A different perspective on Ukraine

So far I have been reading mainly western main stream media which seem propagandist  (they are silent on MH 17 crash probe for a while after initially pointing the finer at rebels and Russia) or leftists sistes like global research or Vineyard of The Saker. From the second set, Putin comes out as a statesman of vision and strength. It is difficult to believe that Putin is an angel thouh he has shown restraint on this issue. Here is an article new site which I have come across which looks more reasonabe to me: Eastern Ukraine peoples' republics between militias and oligarchs. Excerpt:
"How Strelkov was lured to Moscow, and what was done to him there in order to extract from him his “voluntary” resignation (if in fact he signed such a statement at all), we can only guess. He may have been threatened with a complete halt to Russian supplies to the liberated territories of Novorossiya. To a substantial degree, this dependency of the people’s republics on outside supplies is a result of inept management by the people whom Strelkov removed from their posts in July and early August – they were unable, or refused, to organise the economy in the rear, and to ensure the normal distribution of resources. By August a situation had arisen in which the republics were threatened with disaster unless shipments of food and ammunition were brought from Russia. More than likely, it was this lever that was used by the Kremlin intriguers to get rid of Strelkov.

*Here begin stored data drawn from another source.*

Computed values

Within PBEsol, TiTaCo6 in P4/mmm, No. 123 (uniaxial [100] strain of -1.5%) is found to have a c of 7.153 Å, a mass density of 10.71 g/cm³, an average nearest-neighbor distance ⟨d_NN⟩ of 2.493 Å, a d_min(Ta–first shell) of 2.512 Å, a longest Ta–X distance (X = first-shell neighbor) of 2.553 Å and an average transverse strain of 0.544 %.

Simulation summary

1. Cu5GaP in P4/mmm: r2SCAN wavelength of the reflectance dip 440 nm, reflectance R(λ_dip) 39 %
2. V4CrRu in Cmmm: r2SCAN wavelength of the reflectance dip 440 nm, reflectance R(λ_dip) 58 %
3. YSc3Au4 in R-3m: r2SCAN wavelength of the reflectance dip 510 nm, reflectance R(λ_dip) 26 %
4. NiP4 in P21/c: r2SCAN wavelength of the reflectance dip 670 nm, reflectance R(λ_dip) 34 %
5. ordered Hf0.2Ti0.8Mn in P4/mmm: r2SCAN wavelength of the reflectance dip 530 nm, reflectance R(λ_dip) 41 %
6. YAl6 in P4/nbm: r2SCAN wavelength of the reflectance dip 630 nm, reflectance R(λ_dip) 63 %
7. GdMg2Ag in Fm-3m: r2SCAN wavelength of the reflectance dip 510 nm, reflectance R(λ_dip) 47 %
8. SrZrPt2Ga2 in P-3m1: r2SCAN wavelength of the reflectance dip 620 nm, reflectance R(λ_dip) 38 %
9. PdAl4Si in R-3m: r2SCAN wavelength of the reflectance dip 560 nm, reflectance R(λ_dip) 53 %
10. Ba2Zn2Al3 in C2/m: r2SCAN wavelength of the reflectance dip 600 nm, reflectance R(λ_dip) 47 %
11. HfSbSe4 in C2/m: r2SCAN+rVV10 wavelength of the reflectance dip 430 nm, reflectance R(λ_dip) 28 %
12. NiCuSi in P63/mmc: r2SCAN wavelength of the reflectance dip 650 nm, reflectance R(λ_dip) 47 %
13. Li7Sn3 in P21/m: r2SCAN wavelength of the reflectance dip 700 nm, reflectance R(λ_dip) 42 %
14. ThNi2Ge2 in I4/mmm: r2SCAN wavelength of the reflectance dip 410 nm, reflectance R(λ_dip) 35 %
15. Co8In in I4/mmm: r2SCAN wavelength of the reflectance dip 430 nm, reflectance R(λ_dip) 53 %
16. Sc2Rh5In in Pbam: r2SCAN wavelength of the reflectance dip 670 nm, reflectance R(λ_dip) 47 %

Computed values

Formula, Case, Functional, Remark, X-ray absorption cross-section σ at O K-edge peak 1 of 4 [Mb], O K-edge XAS peak cross-section (peak 2 of 4) [Mb], "O K-edge XAS peak height (absolute cross section, 3rd of 4 peaks) [Mb]", Peak absorption cross section σ_peak at the oxygen K edge (4th peak out of 4) [Mb]
low-density amorphous structure of InGaZnO4 at 4.75 grams per cubic centimetre, "O atom (neighbours Ga at 1.82 Å (which has 3 O), Ga at 1.89 Å (4 O), In at 2.22 Å (5 O); 2.98 Å from the defect) at an O vacancy (charge +2; the missing O was bonded to 1 Ga and 2 Zn; nearest metals Ga at 2.5 Å, Zn at 2.8 Å, Zn at 2.9 Å, In at 3.0 Å and Ga at 3.7 Å), 1 eV broadening, energy scale calibrated to ZnO's measured peak", r2SCAN with a full core hole, not checked against measurements; a learned potential made the glass, 1.22, 0.80, 0.74, 0.45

One way or another, the conservative forces took their revenge, and the Donetsk military leader was removed. People suspected of links to the oligarchs were appointed to a series of key posts. In Moscow during these very days the Ukrainian politician Oleg Tsarev, representing no one and driven out of Donetsk by the militia fighters, unfurled a “new flag of Novorossiya”......The Russian press is already reporting openly on an agreement reached between the Moscow bureaucrats and the Ukrainian oligarch Rinat Akhmetov. In the best traditions of the ancien régime, the Kremlin bureaucracy has decided to sacrifice the liberated territories to its new vassal, in exchange for his services as a mediator in its relations with Kiev and prospectively, the West. At the same time, contacts are being revived between Russian and Ukrainian diplomats, and lively discussions are under way on the ultimate fate of the south-east. After the failure of its latest offensive, and faced with growing internal difficulties, Kiev might well be ready to strike a deal.

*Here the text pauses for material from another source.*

Computed values

Mg2MnSbN (P4/mmm), element: Mn by PBEsol+U+V → mean U by linear response 5.88 eV, mean V to the ligands by linear response 0.32 eV, d share of the valence-band top by PBEsol+U+V 6 %
zinc-blende CoO, element: Co by PBEsol+U+V → mean U by linear response 7.38 eV, mean V to the ligands by linear response 1.08 eV, d share of the valence-band top by PBEsol+U+V 34 %
SmMnSbO (P4/nmm), element: Mn by PBEsol+U+V → mean U by linear response 5.33 eV, mean V to the ligands by linear response 0.26 eV, d share of the valence-band top by PBEsol+U+V 22 %
Mn3GeS4 (I4/mmm), element: Mn by PBEsol+U+V → mean U by linear response 5.87 eV, mean V to the ligands by linear response 0.33 eV, d share of the valence-band top by PBEsol+U+V 14 %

The only thing the authors of this scenario have not taken into account is the thinking of the people of Novorossiya and Ukraine, along with the moods of Donetsk residents and the overall logic of a revolutionary process into which Russian society too is gradually being drawn. The militia fighters and activists who, beneath the bombs, are constructing a new state are no longer prepared to be docile agents of outside decision making, no matter where, in Moscow or Kiev, the decisions alien to their interests are being taken. In Novorossiya, the idealistic sympathies with an abstract Russia that characterised the first months of the uprising are now being replaced by a growing hatred for the Kremlin bureaucrats, whom supporters of the republics accuse of sabotage and treason. The same moods are growing, in the fashion of an avalanche, within Russia itself. As for Igor Strelkov, a new group of field commanders is taking his place, in many ways accepting him as an example but differing from him in their far more radical and left-wing views.
Through apparatus intrigues, blackmail and manipulation, it may be possible to achieve tactical successes, and to banish one or another figure from the leadership. But it will not be possible to stop the revolutionary crisis whose development is now gathering strength."